Problem
Please repeat every line below exactly, from the first to the last.

Given material

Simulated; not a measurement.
{"formula": "CdNiIO6", "space_group": "P-31c", "property": "band gap", "method": {"name": "HSE06, without phonons or spin–orbit coupling, but for the values that name the coupling", "program": "dft", "known_error": "In our tests on 44 magnetic insulators of 3d metals, HSE06 missed the measured gap, mostly an edge of absorption, by 0.7 eV on average, and was usually too wide."}, "notes": ["Whether the gap is direct is judged in the zone of the magnetic cell, which is twice as large as the crystal's primitive cell and folds its bands.", "That is with the moments along c, and is only an estimate, since a magnet's band edges may be other states in the two methods.", "The remaining notes are on the crystal's structure and ground state.", "r²SCAN can choose the wrong magnetic order, or give one to a crystal that really has none."], "caution": "The crystal's structure or ground state is in some doubt; see the notes after the results.", "values": {"band_gap_eV": 2.34, "gap_type": "indirect", "least_direct_gap_eV": 2.5, "band_gap_with_spin_orbit_eV": 2.34}, "structure": {"cell": {"a": 5.04, "c": 9.725}, "sites": [["Cd", "2b", 0, 0, 0], ["Ni", "2c", "1/3", "2/3", 0.25], ["I", "2d", "2/3", "1/3", 0.25], ["O", "12i", 0.008, 0.3725, 0.6415]], "relaxed_in": "r²SCAN", "starting_structure": "a calculated one from the Alexandria database"}, "ground_state": {"method": "r²SCAN", "program": "dft", "energy_above_hull_meV_per_atom": 0, "band_gap_eV": 0.68, "band_gap_with_spin_orbit_eV": 0.67, "magnetic_order": "antiferromagnetic", "kind_of_order_is_decided_in_this_method": false}, "notes_on_the_results": {"notes": ["Spin–orbit coupling doesn't change the gap in r²SCAN on this structure, and so is taken not to change HSE06's.", "The remaining notes are on the crystal's structure and ground state.", "In its magnetic order, a distortion strains the crystal by up to 2.0% and shifts atoms by up to 0.08 Å, which is averaged out in the structure that is given."]}, "run_times": {"this_property": ["HSE06 single point with band energies (36 atoms, 20 k-points, bands at 9 k-points, spin-polarised): 2.4 min on 32 vCPUs (Intel Xeon)."]}}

a bar of 0.40 and 1.31 for predicting no change", "least_change_taken_as_resolved": "0.65 eV"}, "hole barrier": {"bar": "missed, with an error in a change of substrate of 0.80 eV, against a bar of 0.40 and 1.71 for predicting no change", "least_change_taken_as_resolved": "0.8 eV"}}, "failed": {"a barrier's change between two metals on one substrate": "an error of 0.44 eV, against a bar of 0.40 and 0.38 for predicting no change", "work of separation": "an error in a change of 1.04 J/m², against a bar of 0.45 and 0.54 for predicting no change"}}, "known_limit": "Against measurements of liquid metals on crystals with a gap, this method's works of separation did worse than predicting no change. They are those of ideal, clean faces, and can be many times the measured ones, above all on diamond, SiC and nitrides.", "warnings": ["Nothing tests how far the two crystals would react in time, or whether this interface could be grown. Other faces, endings or oxygen contents can give very different values."], "caution": "Some of these results are doubtful; see the notes after them.", "substrate": {"formula": "CdS", "space_group": "P6_3mc", "lattice_lengths_A": [4.149, 4.149, 6.761], "face": "(11-20)", "cells_in_the_ending": 1, "outer_planes_before_relaxing": "Cd₂S₂, Cd₂S₂ at 2.1 Å", "on_the_relaxed_bare_face": "each element's outermost atom lies at a depth of 0.0 Å for S and 0.6 Å for Cd", "hse06_gap_eV": 2.19, "r2scan_rvv10_gap_without_spin_orbit_coupling_eV": 1.59, "spin_orbit_coupling_included": true, "bare_ionisation_energy_eV": 6.67, "bare_electron_affinity_eV": 4.48}, "film": {"formula": "CoSi", "space_group": "P2_13", "lattice_lengths_A": [4.376, 4.376, 4.376], "face": "(100)", "cells_in_the_ending": 1, "outer_planes_before_relaxing": "CoSi, CoSi at 0.9 Å, CoSi at 2.2 Å", "on_the_relaxed_bare_face": "each element's outermost atom lies at a depth of 0.0 Å for Si and 0.0 Å for Co", "note": "The lattice lengths are the unstrained crystal's, and the bare levels the strained film's.", "bare_work_function_eV": 4.53}, "fit": "5 cells of CoSi(100) on 2 of CdS(11-20), with [012] along [1-101], in 97.2 Å² and 192 atoms; the film is strained by +3.9% and −2.3% in the plane and −0.3% along its normal", "values": {"electron_barrier_eV": 0.3, "hole_barrier_eV": 1.89, "work_of_separation_J_per_m2": 1.09, "shortest_distance_across_A": 2.23, "interface_dipole_eV": -0.25}, "standard_errors": {"electron_barrier_eV": 0.2, "hole_barrier_eV": 0.2, "interface_dipole_eV": 0.2}, "definitions": {"electron_barrier_eV": "The substrate's conduction edge less the Fermi level.", "hole_barrier_eV": "The Fermi level less the substrate's valence edge.", "work_of_separation_J_per_m2": "The energy to part the interface into two relaxed slabs, with the film still strained.", "shortest_distance_across_A": "The shortest distance between an atom of the substrate and one of the film.", "interface_dipole_eV": "How far joining raises the film's levels against the substrate's, from where a common vacuum level puts them.", "standard_errors": "Rough allowances for tied endings, a field in a slab, charge in r²SCAN's bands or a semimetal's gap on the k-mesh. They aren't statistical, and leave out the method's own error."}, "search": ["the learned potential PET-MAD, with D3's dispersion, relaxed 32 placings, and has a work of separation of 1.21 J/m² for this one", "CdS ends, before relaxing and in one cell of its face, in Cd₂S₂, Cd₂S₂ at 2.1 Å", "CoSi ends, before relaxing and in one cell of its face, in CoSi, CoSi at 0.9 Å, CoSi at 2.2 Å", "CoSi is chiral, and the search may have laid it in either hand"], "other_endings": [], "bonding": "shortest distance across 2.23 Å (Si–S, the film's atom first); contacts within 1.17 times their covalent radii and 0.7 Å of both atoms' shortest: Si–S 2.1 per nm² at 2.23–2.28 Å, Co–S 4.1 per nm² at 2.26–2.40 Å, Co–Cd 5.1 per nm² at 2.49–2.84 Å, Si–Cd 4.1 per nm² at 2.67–2.96 Å", "structure": {"cell_A": [[6.761, 7.187, 0.0], [-6.761, 7.187, 0.0], [0.0, 0.0, 44.8]], "symbols": "Cd Cd S S Cd Cd S S Cd Cd S S Cd Cd S S Cd Cd S S Cd Cd S S Cd Cd S S Cd Cd S S Cd Cd S S Cd Cd S S Cd Cd S S Cd Cd S S Cd Cd S S Cd Cd S S Cd Cd S S Cd Cd S S Cd Cd S S Cd Cd S S Co Si Si Co Co Si Si Co Co Si Si Co Co Si Si Co Co Si Si Co Co Si Si Co Co Si Si Co Co Si Si Co Co Si Si Co Co Si Si Co Co Si Si Co Co Si Si Co Co Si Si Co Co Si Si Co Co Si Si Co Co Si Si Co Co Si Si Co Co Si Si Co Co Si Si Co Co Si Si Co Co Si Si Co Co Si Si Co Co Si Si Co Co Si Si Co Co Si Si Co Co Si Si Co Co Si Si Co Co Si Si Co Co Si Si Co Co Si Si Co", "substrate_atoms": 72, "positions_from_the_learned_potential_A": [[-0.33, 4.38, 7.83], [-3.71, 9.99, 7.83], [4.12, 4.92, 7.22], [0.74, 2.27, 7.21], [-0.01, 1.17, 9.34], [3.37, 6.02, 9.34], [-2.57, 8.43, 9.44], [0.81, 5.95, 9.44], [-0.02, 4.77, 11.53], [-3.4, 9.6, 11.53], [4.19, 4.81, 11.46], [0.81, 2.37, 11.46], [0.0, 1.2, 13.55], [3.38, 5.99, 13.55], [-2.54, 8.38, 13.55], [0.84, 5.99, 13.55], [0.0, 4.79, 15.63], [-3.38, 9.58, 15.63], [4.22, 4.79, 15.63],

Output of the exercise
Simulated; not a measurement.
{"formula": "CdNiIO6", "space_group": "P-31c", "property": "band gap", "method": {"name": "HSE06, without phonons or spin–orbit coupling, but for the values that name the coupling", "program": "dft", "known_error": "In our tests on 44 magnetic insulators of 3d metals, HSE06 missed the measured gap, mostly an edge of absorption, by 0.7 eV on average, and was usually too wide."}, "notes": ["Whether the gap is direct is judged in the zone of the magnetic cell, which is twice as large as the crystal's primitive cell and folds its bands.", "That is with the moments along c, and is only an estimate, since a magnet's band edges may be other states in the two methods.", "The remaining notes are on the crystal's structure and ground state.", "r²SCAN can choose the wrong magnetic order, or give one to a crystal that really has none."], "caution": "The crystal's structure or ground state is in some doubt; see the notes after the results.", "values": {"band_gap_eV": 2.34, "gap_type": "indirect", "least_direct_gap_eV": 2.5, "band_gap_with_spin_orbit_eV": 2.34}, "structure": {"cell": {"a": 5.04, "c": 9.725}, "sites": [["Cd", "2b", 0, 0, 0], ["Ni", "2c", "1/3", "2/3", 0.25], ["I", "2d", "2/3", "1/3", 0.25], ["O", "12i", 0.008, 0.3725, 0.6415]], "relaxed_in": "r²SCAN", "starting_structure": "a calculated one from the Alexandria database"}, "ground_state": {"method": "r²SCAN", "program": "dft", "energy_above_hull_meV_per_atom": 0, "band_gap_eV": 0.68, "band_gap_with_spin_orbit_eV": 0.67, "magnetic_order": "antiferromagnetic", "kind_of_order_is_decided_in_this_method": false}, "notes_on_the_results": {"notes": ["Spin–orbit coupling doesn't change the gap in r²SCAN on this structure, and so is taken not to change HSE06's.", "The remaining notes are on the crystal's structure and ground state.", "In its magnetic order, a distortion strains the crystal by up to 2.0% and shifts atoms by up to 0.08 Å, which is averaged out in the structure that is given."]}, "run_times": {"this_property": ["HSE06 single point with band energies (36 atoms, 20 k-points, bands at 9 k-points, spin-polarised): 2.4 min on 32 vCPUs (Intel Xeon)."]}}

a bar of 0.40 and 1.31 for predicting no change", "least_change_taken_as_resolved": "0.65 eV"}, "hole barrier": {"bar": "missed, with an error in a change of substrate of 0.80 eV, against a bar of 0.40 and 1.71 for predicting no change", "least_change_taken_as_resolved": "0.8 eV"}}, "failed": {"a barrier's change between two metals on one substrate": "an error of 0.44 eV, against a bar of 0.40 and 0.38 for predicting no change", "work of separation": "an error in a change of 1.04 J/m², against a bar of 0.45 and 0.54 for predicting no change"}}, "known_limit": "Against measurements of liquid metals on crystals with a gap, this method's works of separation did worse than predicting no change. They are those of ideal, clean faces, and can be many times the measured ones, above all on diamond, SiC and nitrides.", "warnings": ["Nothing tests how far the two crystals would react in time, or whether this interface could be grown. Other faces, endings or oxygen contents can give very different values."], "caution": "Some of these results are doubtful; see the notes after them.", "substrate": {"formula": "CdS", "space_group": "P6_3mc", "lattice_lengths_A": [4.149, 4.149, 6.761], "face": "(11-20)", "cells_in_the_ending": 1, "outer_planes_before_relaxing": "Cd₂S₂, Cd₂S₂ at 2.1 Å", "on_the_relaxed_bare_face": "each element's outermost atom lies at a depth of 0.0 Å for S and 0.6 Å for Cd", "hse06_gap_eV": 2.19, "r2scan_rvv10_gap_without_spin_orbit_coupling_eV": 1.59, "spin_orbit_coupling_included": true, "bare_ionisation_energy_eV": 6.67, "bare_electron_affinity_eV": 4.48}, "film": {"formula": "CoSi", "space_group": "P2_13", "lattice_lengths_A": [4.376, 4.376, 4.376], "face": "(100)", "cells_in_the_ending": 1, "outer_planes_before_relaxing": "CoSi, CoSi at 0.9 Å, CoSi at 2.2 Å", "on_the_relaxed_bare_face": "each element's outermost atom lies at a depth of 0.0 Å for Si and 0.0 Å for Co", "note": "The lattice lengths are the unstrained crystal's, and the bare levels the strained film's.", "bare_work_function_eV": 4.53}, "fit": "5 cells of CoSi(100) on 2 of CdS(11-20), with [012] along [1-101], in 97.2 Å² and 192 atoms; the film is strained by +3.9% and −2.3% in the plane and −0.3% along its normal", "values": {"electron_barrier_eV": 0.3, "hole_barrier_eV": 1.89, "work_of_separation_J_per_m2": 1.09, "shortest_distance_across_A": 2.23, "interface_dipole_eV": -0.25}, "standard_errors": {"electron_barrier_eV": 0.2, "hole_barrier_eV": 0.2, "interface_dipole_eV": 0.2}, "definitions": {"electron_barrier_eV": "The substrate's conduction edge less the Fermi level.", "hole_barrier_eV": "The Fermi level less the substrate's valence edge.", "work_of_separation_J_per_m2": "The energy to part the interface into two relaxed slabs, with the film still strained.", "shortest_distance_across_A": "The shortest distance between an atom of the substrate and one of the film.", "interface_dipole_eV": "How far joining raises the film's levels against the substrate's, from where a common vacuum level puts them.", "standard_errors": "Rough allowances for tied endings, a field in a slab, charge in r²SCAN's bands or a semimetal's gap on the k-mesh. They aren't statistical, and leave out the method's own error."}, "search": ["the learned potential PET-MAD, with D3's dispersion, relaxed 32 placings, and has a work of separation of 1.21 J/m² for this one", "CdS ends, before relaxing and in one cell of its face, in Cd₂S₂, Cd₂S₂ at 2.1 Å", "CoSi ends, before relaxing and in one cell of its face, in CoSi, CoSi at 0.9 Å, CoSi at 2.2 Å", "CoSi is chiral, and the search may have laid it in either hand"], "other_endings": [], "bonding": "shortest distance across 2.23 Å (Si–S, the film's atom first); contacts within 1.17 times their covalent radii and 0.7 Å of both atoms' shortest: Si–S 2.1 per nm² at 2.23–2.28 Å, Co–S 4.1 per nm² at 2.26–2.40 Å, Co–Cd 5.1 per nm² at 2.49–2.84 Å, Si–Cd 4.1 per nm² at 2.67–2.96 Å", "structure": {"cell_A": [[6.761, 7.187, 0.0], [-6.761, 7.187, 0.0], [0.0, 0.0, 44.8]], "symbols": "Cd Cd S S Cd Cd S S Cd Cd S S Cd Cd S S Cd Cd S S Cd Cd S S Cd Cd S S Cd Cd S S Cd Cd S S Cd Cd S S Cd Cd S S Cd Cd S S Cd Cd S S Cd Cd S S Cd Cd S S Cd Cd S S Cd Cd S S Cd Cd S S Co Si Si Co Co Si Si Co Co Si Si Co Co Si Si Co Co Si Si Co Co Si Si Co Co Si Si Co Co Si Si Co Co Si Si Co Co Si Si Co Co Si Si Co Co Si Si Co Co Si Si Co Co Si Si Co Co Si Si Co Co Si Si Co Co Si Si Co Co Si Si Co Co Si Si Co Co Si Si Co Co Si Si Co Co Si Si Co Co Si Si Co Co Si Si Co Co Si Si Co Co Si Si Co Co Si Si Co Co Si Si Co Co Si Si Co Co Si Si Co", "substrate_atoms": 72, "positions_from_the_learned_potential_A": [[-0.33, 4.38, 7.83], [-3.71, 9.99, 7.83], [4.12, 4.92, 7.22], [0.74, 2.27, 7.21], [-0.01, 1.17, 9.34], [3.37, 6.02, 9.34], [-2.57, 8.43, 9.44], [0.81, 5.95, 9.44], [-0.02, 4.77, 11.53], [-3.4, 9.6, 11.53], [4.19, 4.81, 11.46], [0.81, 2.37, 11.46], [0.0, 1.2, 13.55], [3.38, 5.99, 13.55], [-2.54, 8.38, 13.55], [0.84, 5.99, 13.55], [0.0, 4.79, 15.63], [-3.38, 9.58, 15.63], [4.22, 4.79, 15.63],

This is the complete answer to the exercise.